Let's say that the government subsidized the price of bananas, you bought so many bananas, put them on your roof, and then the roof collapsed.  Is that government failure or market failure?  The price was distorted, but I still say this is mostly market failure.  No one made you put so many bananas on your roof.

If Minsky and Hayek are running in a race for interpreting the last two years of the U.S. macroeconomy, Hayek has something to offer but so far Minsky is in the lead.

Posted by Tyler Cowen on January 2, 2008 at 09:03 AM in Economics | Permalink

Comments

Would the Austrians not argue that the skull is thin due to past interventions. Woudln't people learn from smaller more frequent, more local bubles?

Posted by: Floccina at Jan 2, 2008 9:34:14 AM

Suddenly I fear I don't understand what "market failure" means. I always thought of "market failure" in terms of things like adverse selection. Why is my predilection for bananas a failure of the market, and not simply a failure of my own thought process? Or is your point that the latter *is* the former?

Posted by: Rich at Jan 2, 2008 9:43:02 AM

But many people started to ignore the price of the house and only looked at the monthly payment, as long as the monthly payment seemed OK the price of the house was ignored. If you have a fixed rate loan and you don't plan to move, you are still doing OK. You have a large house with an affordable fixed payment. But if you took a risk on your loan, or who looked to flip your house, you are in trouble. (As are those who must relocate or sell for some reason.)

The market knew that the Fed action was temporary and many felt that they had to act quickly to exploit the opportunity.
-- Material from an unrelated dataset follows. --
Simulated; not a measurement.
{"formula": "Pd5ZnIn2", "space_group": "Pbam", "property": "electric field gradients and quadrupole couplings", "method": {"name": "r²SCAN", "program": "our DFT code", "known_error": "In our tests on 74 crystals, 83 quadrupole couplings of various elements lay typically 10% from the measured ones, and within 25% four times in five, though small ones can be far off."}, "notes": ["The gradients are for atoms at rest. Vzz is the tensor's principal value of largest size. A coupling is the size of eQVzz/h, for the isotope's tabulated quadrupole moment Q (Stone, IAEA, INDC(NDS)-0833, 2021). A site's number counts its element's sites in the structure's order.", "Spin–orbit coupling is left out, which can move the gradients at and beside In. In our tests it moved some heavy elements' by next to nothing, and Bi's in Bi₂Se₃ by over half."], "caution": "Some of these results are doubtful; see the notes after them.", "values": {"sites": {"Pd1": {"Vzz_1e21_V_per_m2": -6.72, "asymmetry": 0.49, "isotope": "105Pd", "quadrupole_coupling_size_MHz": 107, "highest_NQR_line_MHz": 30.8}, "Pd2": {"Vzz_1e21_V_per_m2": -6.55, "asymmetry": 0.3, "isotope": "105Pd", "quadrupole_coupling_size_MHz": 104, "highest_NQR_line_MHz": 30.8}, "Pd3": {"Vzz_1e21_V_per_m2": -5.0, "asymmetry": 0.14, "isotope": "105Pd", "quadrupole_coupling_size_MHz": 79.8, "highest_NQR_line_MHz": 23.8}, "Zn": {"Vzz_1e21_V_per_m2": 3.73, "asymmetry": 0.57, "isotope": "67Zn", "quadrupole_coupling_size_MHz": 11.0, "highest_NQR_line_MHz": 3.12}, "In": {"Vzz_1e21_V_per_m2": 2.17, "asymmetry": 0.15, "Vzz_axis": "at 79° to its shortest bond (to Pd)", "isotope": "115In", "quadrupole_coupling_size_MHz": 40.6, "highest_NQR_line_MHz": 6.75}}}, "structure": {"cell": {"a": 5.576, "b": 10.971, "c": 4.143}, "sites": [["Pd", "2a", 0, 0, 0], ["Pd", "4g", 0.0622, 0.2594, 0], ["Pd", "4h", 0.1919, 0.606, 0.5], ["Zn", "2c", 0, 0.5, 0], ["In", "4h", 0.1842, 0.86, 0.5]], "relaxed_in": "r²SCAN", "starting_structure": "a calculated one from the Alexandria database"}, "ground_state": {"method": "r²SCAN", "program": "our DFT code", "energy_above_hull_meV_per_atom": 0, "magnetic_order": "none"}, "notes_on_the_results": {"notes": ["At In, a coarser mesh of k-points changes the gradient by 5%.", "By Löwdin's projections, In's p orbital along the axis of Vzz holds 0.73 electrons, and the two across it 0.71 each on average. These counts move charge from anions to cations, so they compare only between sites with like neighbours, and to about 0.03 electron. In our tests an imbalance of under 0.2 electron followed the gradient poorly.", "The gradient at Pd1, Pd2 and Pd3 is what is left of large parts that cancel. In our repeats of gradients over 0.3 × 10²¹ V/m² that passed our other checks, our DFT code's and VASP's sizes differed by over a quarter at 3 of 36 sites of Pd and 12 of 55 of Pt.", "At Pd1, Pd2, Pd3 and Zn, a coarser mesh of k-points may change the gradient by up to a quarter, or by 0.04 × 10²¹ V/m² where it is small."]}, "run_times": {"this_property": ["Our DFT code, r²SCAN single point with electric field gradients, 2 runs (16 atoms): 27 s (378 k-points) and 43 s (704 k-points) on 16 vCPUs (Intel Xeon).", "Our DFT code, r²SCAN single point (16 atoms, 378 k-points): 66 s on 16 vCPUs (Intel Xeon).", "Together these used 36 vCPU-minutes."]}}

But the Fed action had the largest impact on adjustable rates. Overly optimistic views of the future of housing prices led to many buyers taking greater risks then they should. Markets like Chicago saw a temporary shortage in housing, which led to prices increasing much quicker then incomes. Many buyers were willing to take on greater risk, to buy into a hot market, out of fear that the shortages would continue into the future.

I was shocked at parents telling young adult children that they should stretch to buy a home because the children would never see such low interest rates again. These parents remembered the high interest rates of the seventies. So prudent debt levels were ignored and many house buyers became monthly payment buyers.

Still the vast majority of buyers are not defaulting. Ohio and Michigan are having troubles but the cause is a weak local economy not a housing bubble. Florida and California are having trouble, in part do to excess speculation in housing. But the history of Florida is filled with such housing bubbles - as is California. Some fraud occurred as people tried to exploit a heated market. Some people made terrible choices. Some lenders played hot potato with loans.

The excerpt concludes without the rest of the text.